In light of the deal's massive size, Chinese regulators' concerns should not come as a surprise to investors. However, Glencore's troubles do offer a glimpse into the thinking of the often-opaque Chinese regulatory apparatus. While this deal certainly offers a significant potential for profit, it should also serve as a useful framework through which investors can view other blockbuster mergers that involve Chinese assets or interests.

Glencore and Xstrata at a Glance

Glencore is a diversified miner and commodities transporter that operates on a global basis. In addition to metals like copper, aluminum and zinc, the company also manages and transports stockpiles of energy resources like oil and natural gas. It also maintains a small but significant agricultural products division that manages stockpiles of grains, cotton, sugar and other products. Examples of competitors within these other industries can be found here.

Xstrata is a more narrowly focused concern that deals with the extraction and processing of various metals like cobalt, nickel, zinc, iron, gold and lead. Like Glencore, Xstrata also maintains a coking operation that extracts and processes coal from mines around the world. It operates mines and processing facilities on every continent except Antarctica.

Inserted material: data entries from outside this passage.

# Machine-learning estimates for real and hypothetical materials (not calculations)

Calculations on monolayer MoTe2 on HfSiS with ML-r2SCAN+rVV10 with HSE06 band edges (remark: this method failed a lab check) yield an electron barrier of 1.0 eV.
Calculations on Bi2Te3 monolayer in contact with VS2 with ML-r2SCAN+rVV10 with HSE06 band edges (remark: this method failed a lab check) yield an electron barrier of 0.3 eV.
With ML-r2SCAN+rVV10 with HSE06 band edges, we obtain for BiOCl monolayer in contact with ZrSiS (remark: this method failed a lab check) an electron barrier of 0.2 eV.
With ML-r2SCAN+rVV10 with HSE06 band edges, we obtain for SnSe2 monolayer in contact with ZrSiTe (remark: this method failed a lab check) an electron barrier of 0.2 eV.
With ML-r2SCAN+rVV10 with HSE06 band edges, we obtain for ZrSe3 monolayer in contact with Tl(0001) (remark: this method failed a lab check) an electron barrier of 0.4 eV.
Calculations on MoS2 monolayer in contact with Pt(111) with ML-r2SCAN+rVV10 with HSE06 band edges (remark: this method failed a lab check) yield an electron barrier of 0.9 eV.
With ML-r2SCAN+rVV10 with HSE06 band edges, we obtain for GaS monolayer in contact with VN(100) (remark: this method failed a lab check) an electron barrier of 0.4 eV.
With ML-r2SCAN+rVV10 with HSE06 band edges, we obtain for monolayer BiOI on PtTe (remark: this method failed a lab check) an electron barrier of 0.0 eV.
Calculations on antimonene monolayer in contact with Bi(01-12) with ML-r2SCAN+rVV10 with HSE06 band edges (remark: this method failed a lab check) yield an electron barrier of 0.7 eV.
Calculations on InSe monolayer in contact with Cr(110) with ML-r2SCAN+rVV10 with HSE06 band edges (remark: this method failed a lab check) yield an electron barrier of 0.9 eV.
Calculations on monolayer SnSe on 1T-TaS2 with ML-r2SCAN+rVV10 with HSE06 band edges (remark: this method failed a lab check) yield an electron barrier of 1.5 eV.
With ML-r2SCAN+rVV10 with HSE06 band edges, we obtain for monolayer GeSe on Pt(110) (remark: this method failed a lab check) an electron barrier of 0.9 eV.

Comparisons with Competitors

As global mineral resources firms, these companies have several high-profile competitors. First among these is Rio Tinto (NYSE: RIO), a British mining conglomerate with a hand in virtually every viable iteration of mineral extraction. 

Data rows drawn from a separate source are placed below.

At the ML-r²SCAN level, Co3ScO6 (P31m) shows a static permittivity of 13.3.
According to ML-r²SCAN, Ga2SrO4 (Ama2) has a static permittivity of 11.0.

Compound, Symmetry, Method, Result
Mg3TeO6, Pna21, ML-r²SCAN, electronic permittivity 3.2
KBaTiTaO6, R3m, ML-r²SCAN, electronic permittivity by r2SCAN 5.1
SrS4O13, C2/c, ML-r²SCAN, electronic permittivity 2.3
Ag3SbS4, Pmn21, ML-r²SCAN, electronic permittivity by r2SCAN 7.8
Rb3TeF, Pm-3m, ML-HSE06, electronic permittivity 3.3
Sr8Ge2Se5S5, P21, ML-r²SCAN, electronic permittivity 5.4
KPO3, R-3c, ML-r²SCAN, electronic permittivity by r2SCAN 2.2
BaSnPtS6, P-31c, ML-HSE06, electronic permittivity 6.5
Y4NbTe3SeN3O12, R3, "ML-HSE06, on the structure from r2SCAN", electronic permittivity in HSE06 4.4
RbBiO3, C2/m, ML-r²SCAN, electronic permittivity by r2SCAN 3.8
SrCo2Cr2O7, I4/mmm, ML-HSE06, electronic permittivity 5.9
Zn3Al4O6F6, P21/m, ML-HSE06, electronic permittivity 2.6
CsEuO2, R-3m, ML-PBEsol+U, electronic permittivity 4.5
LiMgCrVO4, P2/m, ML-r2SCAN+U, electronic permittivity 4.8
BaMgMnS3, P-1, ML-HSE06, electronic permittivity 4.8
La2MoO6, P31c, ML-r2SCANh, electronic permittivity 4.3
NiTiO3, C2/m, ML-r²SCAN, electronic permittivity by r2SCAN 5.5
GaPoBr, Pnnm, ML-HSE06, electronic permittivity 6.7
BaNdCuO2(TlO3), P4bm, ML-r2SCAN and HSE06, electronic permittivity 5.0
SnTa2O7, Pa-3, ML-r²SCAN, electronic permittivity 3.4
AgCuNiF6, P-31c, ML-r2SCAN+U and HSE06, electronic permittivity 5.9
CsK3Ba4Fe2Nb6O24, R3m, ML-PBEsol+U, electronic permittivity 6.1
Mn2GeF8, C2/m, ML-HSE06, electronic permittivity 2.2
Li5MgMnN4, Pmmn, ML-r²SCAN, electronic permittivity by r2SCAN 5.7
LiInRh4S8, F-43m, ML-r²SCAN, electronic permittivity 11
SrPS4, P-1, ML-HSE06, electronic permittivity 4.3
WOF4, R3m, ML-r²SCAN, electronic permittivity 2.4
Zn11Te5Se6, Aea2, ML-r2SCAN and r2SCAN+rVV10, electronic permittivity 7.2
Cu2Al2Te3S, C2/m, ML-r²SCAN, electronic permittivity by r2SCAN 7.9
NaSrTaNbO5N, P4mm, ML-r²SCAN, electronic permittivity by r2SCAN 5.1
CrMoO6, Amm2, ML-HSE06, electronic permittivity 4.5
In2RuO5, C2/c, ML-r²SCAN, electronic permittivity 7.1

Financially, all three of these companies have struggled in the face of growing secular headwinds in their main industry. With a 2012 loss of about $3 billion in revenues of $51 billion, Rio is clearly the worst-off of the bunch however Xstrata's financial situation is not exactly rosy. It earned about $1.2 billion on $31 billion in revenues for a profit margin of less than 4 percent. Meanwhile, Glencore's $3.1 billion in after-tax earnings equated to a profit margin of less than 1.5 percent. With respective negative cash flows of $5.5 billion and $6.5 billion, both Xstrata and Rio are bleeding cash as well. Rio Tinto has an operating margin of 22% but is hurting on the financing side. Rio is down 17% in the last 52 weeks.

What Was the Holdup?

It is no secret that the rapidly growing Chinese economy requires immense supplies of copper to maintain its expansion. As one of the world's largest producers and distributors of copper, Glencore is a crucial arbiter of these supplies. According to those familiar with the negotiations, Chinese antitrust regulators were unwilling to give their blessing to the deal in light of Glencore's $5.2 billion investment in a major Peruvian copper project. Since Glencore and Xstrata both operate major projects within the PRC's borders, the two companies would have been unable to combine without its government's approval.

It has been reported that Glencore and Xstrata collectively account for up to 14 percent of China's copper imports. In turn, Glencore's Peruvian Las Bambas mine supplies a significant portion of this amount. Since the combined company would control this mine, regulators believed that it would enjoy an unacceptable amount of pricing power in the space.

Problem Solved

Fortunately, Glencore had long been prepared to sell off the Las Bambas mine in exchange for regulatory approval. Under the terms of the tentative agreement that it reached with the Chinese authorities, Glencore will have until August of 2014 to finalize the sale of the mine. In the event that it cannot find a willing buyer, the combined company will have to sell 100% of the mine's production to competitors that also do business in China.

Moreover, Glencore has also agreed to guarantee "adequate" supplies of copper, lead and zinc to Chinese buyers for at least the next eight years. Although this part of the deal was not anticipated, it does not seem to saddle Glencore with an undue burden. According to recent reports, the acquisition should be finalized in early May.

It should also be noted that Glencore will ease the financial burden of the Xstrata acquisition by refinancing more than $13 billion in outstanding loans. This could provide investors who worry about the company's debt load with assurances that Glencore is taking its obligations seriously.

Possible Plays

The synergies that this deal offers should be obvious to market-watchers who have some familiarity with the mining space. Although the forced sale of the Las Bambas mine is less than ideal for Glencore, the combined company will survive the hit.

Of course, the global commodities market has been increasingly soft as of late. Investors who believe that this will continue should be wary of investing in a company with such exposure to suddenly volatile commodities like copper and gold. Then again, Glencore seems to be in a stronger position than some of its peers. If it can absorb Xstrata's debt load and cash flow woes, it may find itself in a solid position. In this case, a long position in the combined company may be the best way to play this deal.